No question, when the convention ended, the city’s reputation that Daley had so vigorously sought to preserve lay in ruins.

“The Democratic Party woke up today with the worst hangover in a century,” wrote David Broder in the Washington Post, saying Humphrey resembled “the general of a defeated and mutinous army.”

Richard Nixon ended up winning the general election, barely, squeaking past Humphrey, a victory that stunned those who saw the Republican standard-bearer as a red-baiting villain from the Red Scare ’50s and was blamed squarely on the convention.

“It stained the reputation of Chicago for a long time,” said Peck. “Until Michael Jordan, the associations were: Al Capone and the Democratic National Convention.”

The long-term effect on the nation is not so clear. Even though the Walker Report’s famous conclusion of a “police riot” reverberated, it was rejected by the police and a wide swath of America.

A major poll two months after the convention found that more people thought the police had used too  little  force than too much, 25 to 19 percent.

Seeing the handling protesters got did not popularize the antiwar movement, and the war in Vietnam would go on for seven more years.

“People disliked the protesters more than they disliked the war,” said Peck.

Daley, who a few years earlier had been on the cover of Time as a model mayor, was demonized. He did worse at the polls at the next mayoral election, carrying only 48 of the city’s 50 wards — in 1967, he won them all.

He would not be seated at the 1972 Democratic National Convention, which veered hard left and embraced dove George McGovern on its rendezvous with electoral disaster.

Since Abraham Lincoln had been nominated here in 1860, centrally located Chicago had hosted 14 Republican conventions and nine Democratic conventions — four in the previous decade.

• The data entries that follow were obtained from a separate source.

Computed values

formula, space group, case, method, remark, result
CaCuAs(110), I4₁md, thickness t = 5.8 Å, DFT (LDA), -, ionization potential (IP) 4.02 eV
NbMo₈(110), I4/mmm, thickness t = 6.7 Å, DFT (r2SCAN), -, average nearest-neighbor distance ⟨dNN⟩ 2.685 Å; z_max − z_min of the slab's atomic positions 4.380 Å; minimum distance between any two atoms 2.677 Å
CsScS₂, R3m, -, DFT-PBEsol, -, bulk elastic modulus 50 GPa
K₂PbSn₂Se₄, C2/m, "Sb replacing Sn, 1 out of 12", DFT-PBEsol, doubtful, substitution energy 1.03 eV
Ag₂CuAl₂, R3m, "Pd replacing Cu, 1 out of 7", HSEsol, -, D(E) averaged from about 0.4 eV below to about 0.4 eV above EF 0.258 states/eV per atom
Bi₄S₃OTe₂, C222, -, PBEsol+D3(BJ), doubtful: it includes the strain energy of another functional's geometry, mixing energy relative to Bi₂O₂Te and Bi₂S₂Te in the I4/mmm structure 77.75 meV/atom
SrPd₂GaSn(100), P4/nmm, thickness t = 6.9 Å, DFT (LDA), -, D(E) averaged from about 0.2 eV below to about 0.2 eV above EF 0.620 states/eV per atom
ordered In₀.₅Ga₀.₅S, P6₃mc, "2D slab, thickness 1 layer", r²SCAN+D4, doubtful, ionization potential (IP) 6.79 eV
Ba₂Au₄ZnGe₃, P-4m2, -, BEEF-vdW, -, D(E) averaged from about 0.4 eV below to about 0.4 eV above EF 0.451 states/eV per atom
ZrTaW₂C₄(001), P2₁/m, thickness t = 9.0 Å, hybrid DFT (HSE06), -, work function φ 3.22 eV
TaSi₂C₃, Cmc2₁, -, PET-OMat-S (machine-learned potential), -, formation energy per atom 0.00 eV/atom
BaZnCl₄, Pbcn, -, hybrid DFT (HSE06), -, "calculated direct gap Eg,dir 6.155 eV"
Ca2Rh3As, R-3m, "neutral B interstitial, 24-atom cell", HISS+SOC, -, D(E) averaged from about 0.4 eV below to about 0.4 eV above EF 0.313 states/eV per atom
Co₃Pt₅(110), P4/mmm, thickness t = 9.5 Å, HSEsol, "doubtful: the cells may be in different spin or electronic states, so their differences needn't come from the stated change", total magnetic moment per atom 1.04 μ_B/atom
Y10Ga3As3, P-62m, "neutral Ga-on-Y antisite (8-fold site), 32-atom cell", DFT (r2SCAN), -, D(E) averaged from about 0.4 eV below to about 0.4 eV above EF 0.587 states/eV per atom
MgTlO₆I(11-20), P312, thickness t = 10.4 Å, DFT-PBEsol, -, ionization potential (IP) 7.38 eV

But 28 years would pass before either political party again would take a chance on the city.

For years, the convention was seen as vastly significant.

“In its psychic impact, and its long-term political consequences, it eclipsed any other such convention in American history,” wrote political commentator Haynes Johnson. “Destroying faith in politicians, in the political system, in the country and in its institutions. No one who was there, or who watched it on television, could escape the memory of what took place before their eyes.”

The police, while insisting they did nothing wrong or had valid reasons if they did, said that they learned from their non-errors. Subsequent protests were not as violently squelched.

“That NATO summit was probably the Chicago Police Department’s finest hour,” said Angone. “I don’t know if Garry McCarthy was responsible for that, but I have never seen crowd control like that, with hardly any violence. He was even sharp enough to change the skirmish lines, to replace the coppers on the front line every two hours so the baiters couldn’t get to you.”

And now that surreal farce has returned to the nation’s politics, the convention’s impact seems less apparent.

“Trump is the ultimate Yippie,” said Peck. “All spectacle.”

Then again, maybe confused, unresolved spectacle and conflict, to a greater or lesser degree, is the nature of the democratic beast.

“The longer I live, the more I realize how many people don’t pay attention to anything,” said Peck, who thinks the effect of the 1968 convention on the public is less than the participants might fancy. “The great divide continues Despite all the change, despite Chutes and Ladders, progress and regress, there’s a fundamental divide in how we decide where to go or whether we want to go anywhere at all. Obama liked to quote Martin Luther King about how the arc of history bends toward justice. I hope it does. But it has a lot of twists in it.”